Architecture's Response to Movement


by Fielding Lowrance


One of the most defining aspects of human life is the way we move. Bus, car, train, bike, and pedestrian traffic move through our cities, suburbs, and countrysides worldwide. Movement is necessary for productivity, for social interaction, and for the ability to visit and experience other environments. Because transportation is so essential to human life it has had a pronounced, though varied, effect on the architecture. Architects must always consider the circulation of people through the space in which they create. However, some works of architecture more directly reference the way in which the population moves around or through it. It is particularly interesting to note the way in which newer modes of travel, in particular cars and trains, have influenced the considerations of some architects.
Lucien den Arend - Omage to El Lissitsky
Still view 
Lucien den Arend - Omage to El Lissitsky
view in movement over tim
             Lucien den Arend’s Omage to El Lissitzky is an interesting example of the way in which architect can be influenced by movement. The topographical sculpture includes a red metal element and is located next to a highway.
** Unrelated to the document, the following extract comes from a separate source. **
r2SCAN+rVV10 predicts that BeCl₆Na₂Sn (space group R3) has a mn* parallel to the (001) plane of 2.1 m_e and an electron effective mass along c of 1.4 m_e.
r2SCAN+U+rVV10 predicts that Br₆CsNiSc (space group P312) has a mn* parallel to the (001) plane of 17 m_e.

The form the Arend has created is meant to be viewed from the road from within a car in movement. This is particularly interesting because it recognizes and addresses the new dynamism of viewpoint that has come about with the advent of cars. The effect of Arend’s sculpture is not lessened by the movement of the cars that pass it. Instead the high speeds enhance the affect that Arend intended for his form. Other structures might lose their affect do to the blurring that occurs when an object is viewed at high speeds.
Max Wan - Master Plan for the Leidsche Rijn
diagram of bridges

Max Wan’s master plan for the Leidsche Rijn is another architectural work that makes a specific consideration of people’s movement. However, Wan’s approach to addressing movement is less visual. Rather, his master plan deals specifically with the circulation through his site. Two things about this plan are particularly interesting. First, the way in which Wan deals with the multiple means of transportation that will be used to move through the space. Wan denotes the different paths for different types of movement using various colors painted on the street. This gives the street a character that lend to the interpretation of the identity of the place. It also serves as a sort of record of movement. Even without directly witnessing interactions with the site, someone viewing it can see the way in which people are expected to move through it through the written record on the ground. The second interesting thing about the plan is the way in which he presents the path of pedestrian and bike traffic as organic and mutable, particularly in the forms he chooses for the bridges in the site. Wan includes fifty bridges in the plan for the Leidsche Rijn. The bridges are meant to transport pedestrians, bike traffic, and cars across the river that is present at the site. However the pedestrian paths often diverge from the rigid lines meant for car traffic. This allows people to choose the path most specific to their needs at the time when crossing the river. This move by Wan appears significantly more intention because of the fact that he makes it using bridges, and sets up a tension between the path of cars and that of pedestrians.